"The Glenn Miller Of Camelot"

Terry Teachout looks back at Norman Mailer:

So what is it about this seventy-five-year-old has-been that continues to make aging editors weak in the knees? The answer, I think, is that he is to literature what the Kennedys are to politics, a living, breathing relic of the vanished era of high hopes. Even though he was already washed up as a novelist by 1960, Mailer had retooled himself as a middlebrow journalist just in time to bang the drum for JFK. Talk about sucker bait: Mailer had spent the Fifties bemoaning the “partially totalitarian society” that was America under Dwight Eisenhower, and along came a handsome young Democratic philosopher-king, a glamorous millionaire who wrote books (or at least signed them), flattered susceptible authors (including Mailer), and hung out with the likes of Frank Sinatra and Marilyn Monroe. All at once the joint was jumping, and everything seemed possible, from racial equality to free love…

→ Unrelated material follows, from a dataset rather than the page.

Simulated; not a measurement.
{"property": "adsorption energy", "adsorbate": "SiH3(NMe2)", "adsorbate_name": "(dimethylamino)silane", "adsorbate_formula": "C2H9NSi", "surface": "bare θ-TaN(0001), ending in Ta", "series": ["Adsorption of the dimethylaminosilanes on bare θ-TaN(0001), ending in Ta, changing the number of amino groups", "Adsorption of the monoaminosilanes on bare θ-TaN(0001), ending in Ta, changing the amino group", "Adsorption of SiH3(NMe2) on the bare close-packed faces of TiN, TaN and WC, changing the compound"], "definition": "The energy of the slab with one adsorbate, less those of the relaxed clean slab and the free adsorbate, so that a negative one means binding. It has no zero-point, thermal or spin–orbit term.", "method": "Plane-wave PAW DFT, with a dipole correction and Gaussian smearing of 0.2 eV, extrapolated to none. r²SCAN+rVV10 relaxed the slabs at a cutoff of 570 eV with a shifted 2×2 mesh, and their energies are single points with a shifted 3×3 mesh. rev-vdW-DF2 and vdW-DF2 each relaxed the lowest structure and its references again, with no search of its own (so a looser form may be lower in it) and with the slab scaled to its own lattice, at 510 eV (570 for vdW-DF2). The free adsorbate is in a box, at Γ with 0.01 eV of smearing, relaxed from a conformer that the learned potential OrbMol chose. The DFT code's cutoffs are the middle of a smooth edge, and its single points have its search for lower electronic states. The slab's runs have no spin.", "slab": "The slab was cut from the bulk crystal, with 7 atomic layers, and Ta outermost on both sides. The lowest 3 are held at the bulk's places. Its cell has 48 Ta and 36 N, and one adsorbate on one side, which is 1.12 per nm².", "search": "The learned potential PET-MAD with D3 and another learned potential proposed poses from 240 starts and 48 further moves. DFT took a few steps in 10 trials, and went on to relax 6. The search was for the whole molecule, and didn't look for its reactions, whose products may lie much lower. Starts were put in contact, so a barrier may lie between the gas and a structure here.", "known_errors": "Against 5 measured energies of small molecules on RuO₂, IrO₂ and TiN, r²SCAN+rVV10 failed our check. It missed them by 0.47 eV on average (41% of their mean), mostly binding too strongly. The other methods' errors in the energies were 31% in rev-vdW-DF2, 17% in vdW-DF2 and 36% in RPBE. None of those adsorbates had Si. Against the RPA on its own structures, on Cu, Ru, Mo and TiN, r²SCAN+rVV10 bound molecules more strongly by 0.42 eV on average (44%, in 38 cases), and atoms and radicals by 0.45 eV (12%, in 17). rev-vdW-DF2 did so by 21% and 13%. In 70 random cases, two searches that were at least as thorough as this one differed by over 0.05 eV in five (by up to 1.2 eV, or about 50%), and in a sixth only one of them found a minimum with the molecule whole. So a lower structure is missed in a few per cent or more. In 25 cases, 1.3 to 2 times the area moved the energy by 0.02 eV on average (1%), and 0.19 at most. On ten metallic faces two more held layers moved CO's and O's energies by 0.06 eV on average (2%), and by 0.13 at most.", "notes": ["θ-TaN has the structure of WC, and isn't the usual hexagonal phase, ε. Barrier films are mostly cubic or amorphous.", "The clean face also has a rearranged form, which lies about 2.9 eV below its first one in r²SCAN+rVV10, in a slab of 84 atoms. The energies here count from a higher, metastable form."], "adsorption_energy_eV": {"r²SCAN+rVV10": -3.96, "rev-vdW-DF2": -3.51, "vdW-DF2": -2.4}, "agreement": "The 3 functionals agree on the sign. They span 1.56 eV, or 39% of r²SCAN+rVV10's value.", "lower_product_from_another_start": {"about": "So in r²SCAN+rVV10 the whole adsorbate is at best metastable. The barrier to this wasn't calculated and may be high, and other products may lie lower.", "binding": "It is split into SiH2 (bonded to the surface's Ta), H (bonded to the surface's Ta) and C2H6N (bonded to the surface's Ta). Within the adsorbate 1 Si–H and 1 Si–N bonds opened.", "energy_from_the_same_zero_eV": {"r²SCAN+rVV10": -5.35, "rev-vdW-DF2": -4.71, "vdW-DF2": -3.45}}, "log10_of_the_desorption_rate_per_s": {"about": "Only an estimate, which takes the binding energy for the barrier. Its prefactor of 1e16 per second is assumed, and could be off by two or three powers of ten. Each 0.1 eV of error in the energy is about another, and r²SCAN+rVV10 mostly binds too strongly, so the true rate is probably higher, and may lie outside the range. A reaction may come first.", "150 °C": {"r²SCAN+rVV10": -31, "range_over_the_functionals": [-31, -13]}, "300 °C": {"r²SCAN+rVV10": -19, "range_over_the_functionals": [-19, -5]}}, "in_r²SCAN+rVV10": {"geometry": {"about": "A bond here is a distance within 0.4 Å of the sum of two covalent radii, or 0.3 Å with H.", "binding": "Its Si is bonded to 2 Ta of the surface; 2 of its H are each bonded to 1 Ta of the surface; its N is bonded to 1 Ta of the surface.", "bonds_to_the_surface": {"adsorbate Si (which had bonds to 3 H and 1 N) to surface Ta (which had 3 N among its neighbours)": {"ang": [2.58, 2.58], "bond_index_ICOBI": [0.46, 0.46]}, "adsorbate H (which had bonds to 1 Si) to surface Ta (which had 3 N among its neighbours)": {"ang": [1.88, 1.88], "bond_index_ICOBI": [0.34, 0.34]}, "adsorbate N (which had bonds to 2 C and 1 Si) to surface Ta (which had 3 N among its neighbours)": {"ang": [2.31], "bond_index_ICOBI": [0.45]}}, "height_of_its_lowest_Si_over_the_outermost_Ta_ang": 2.06, "its_most_changed_bonds_free_and_adsorbed_ang": {"Si–H": [[1.483, 1.722], [1.483, 1.72], [1.496, 1.492]], "Si–N": [[1.717, 1.848]], "C–N": [[1.45, 1.478], [1.45, 1.478]]}, "angles_free_and_adsorbed_deg": {"at its bonded N": [[112.9, 120.3, 120.3], [106.7, 113.7, 113.8]]}, "largest_move_in_the_slab_but_for_H_ang": {"Ta": 0.12}, "shortest_distance_to_its_periodic_images_ang": 5.9}, "parts_of_the_energy_eV": {"straining_the_slab": 0.16, "straining_the_adsorbate": 2.13, "between_its_periodic_images_without_the_slab": 0.0, "joining_the_two_in_those_shapes": -6.25}, "rVV10's_term_within_the_whole_eV": -0.56, "bader_charges_e": {"net_on_the_adsorbate's_atoms": -0.94, "at_its_closest_bonds_before_and_after": {"adsorbate Si (which had bonds to 3 H and 1 N)": [2.9, 1.76], "adsorbate H (which had bonds to 1 Si)": [-0.7, -0.62], "adsorbate N (which had bonds to 2 C and 1 Si)": [-1.54, -1.47], "surface Ta (which had 3 N among its neighbours)": [0.79, 1.0]}}, "dipole_of_the_free_adsorbate_debye": 1.03, "work_function_clean_and_covered_eV": [5.23, 4.25], "d_band_centre_of_the_clean_site_from_the_fermi_level_eV": {"Ta": 1.42}, "structure": {"about": "In Å, from the slab's nearest atom, with z along the outward normal.", "cell_ang": [[10.15, 0.0, 0.0], [-5.075, 8.79, 0.0], [0.0, 0.0, 30.0]], "adsorbate": ["Si 0.44 -1.49 2.05", "H 0.37 -3.20 1.83", "H 0.37 0.22 1.83", "H -0.17 -1.49 3.41", "C 2.73 -0.30 3.11", "N 2.26 -1.49 2.37", "C 2.73 -2.67 3.12", "H 3.83 -0.28 3.11", "H 2.37 -0.33 4.14", "H 2.37 0.62 2.65", "H 3.83 -2.70 3.12", "H 2.37 -2.63 4.15", "H 2.37 -3.60 2.66"], "nearest_atoms_of_the_slab": ["Ta 0.00 0.00 0.00", "Ta 0.00 -2.99 0.00", "Ta 2.61 -1.50 0.09", "Ta 2.57 1.46 -0.02", "Ta 2.57 -4.45 -0.02", "Ta 0.00 2.93 -0.02", "Ta 0.01 -5.92 -0.02", "Ta 5.11 -0.03 -0.03", "Ta 5.11 -2.97 -0.03", "N 0.87 -1.49 -1.46", "N 0.86 1.45 -1.49", "N 0.87 -4.44 -1.48", "Ta -2.52 -1.50 -0.03", "Ta -2.54 1.44 -0.02", "Ta -2.54 -4.43 -0.02"]}}, "as_the_other_functionals_relaxed_it": {"rev-vdW-DF2": {"lattice_longer_by_percent": 0.3, "bond_from_its_Si_to_Ta_ang": 2.58}, "vdW-DF2": {"lattice_longer_by_percent": 2.7, "bond_from_its_Si_to_Ta_ang": 2.63}}, "orbital_levels_from_the_vacuum_eV": {"about": "An empty level within 1.2 eV of the vacuum is left out.", "r²SCAN+rVV10": {"free_adsorbate": {"highest_filled": -5.36}}}, "runs_below": "They are those on the slab with its adsorbate, and any that ran out of memory. The references' had like inputs, and are left out with their warnings. The first steps were stopped after six on purpose, which the DFT code can call a failure.", "run_times": ["relaxations with a learned potential, and not DFT (97 atoms): 31 s on one shared H100.", "search for poses with the learned potential PET-MAD-S 1.6.0 and D3 (97 atoms): 659 s on 16 vCPUs (Intel Xeon).", "r²SCAN+rVV10 first steps from several poses in the DFT code, 3 runs (97 atoms): 635 to 978 s each on 8 vCPUs (AMD EPYC).", "r²SCAN+rVV10 relaxation, 5 runs (97 atoms): 95 to 702 s each on 8 vCPUs (AMD EPYC, Intel Xeon).", "run in the DFT code that needed more memory, 3 runs: 608 to 762 s each on 8 vCPUs (AMD EPYC).", "r²SCAN+rVV10 single point, 2 runs (97 atoms): 439 to 1,349 s each on 16 vCPUs (AMD EPYC, Intel Xeon).", "r²SCAN+rVV10 single point, 2 runs (97 atoms): 615 to 859 s each on 8 vCPUs (AMD EPYC).", "rev-vdW-DF2 relaxation, 2 runs (97 atoms): 235 to 387 s each on 8 vCPUs (AMD EPYC).", "rev-vdW-DF2 single point, 2 runs (97 atoms): 162 to 330 s each on 8 vCPUs (AMD EPYC, Intel Xeon).", "vdW-DF2 relaxation, 2 runs (97 atoms): 338 to 452 s each on 8 vCPUs (AMD EPYC).", "vdW-DF2 single point, 2 runs (97 atoms): 265 to 416 s each on 8 vCPUs (AMD EPYC, Intel Xeon)."]}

No doubt Mailer, like Kennedy, will never lack for bootlickers, at least while his generation is still alive. It’s hard to accept that a once-promising writer has become a burnt-out case, especially when the memory of his promise is part of your own lost youth. Who would have guessed in 1960 that the first literary star of the electronic age would end his days as a nostalgia act, the Glenn Miller of Camelot? Once again, Jack Kennedy got it wrong. Life is fair–all you have to do is give it time.


While Tom Wolfe is still writing good material and the late George Plimpton is still warmly remembered, it seems safe to say that most of the rest of the cast of Wolfe’s epochal New Journalism book–Mailer, Capote, Hunter Thompson, Jimmy Breslin, Joan Didion, et al–didn’t exactly age well, or adapt to the times as their careers went on. Many became unknowing parodies of their former selves (see: Capote, Studio 54 era), a reminder it’s only a matter of time before the avant garde become merely garde.

Which is why staying humble (or at least grounded somewhere close to planet Earth), somewhat current and avoiding bitterness when the zeitgeist doesn’t break your way seem like awfully good career warnings for today’s would-be authors.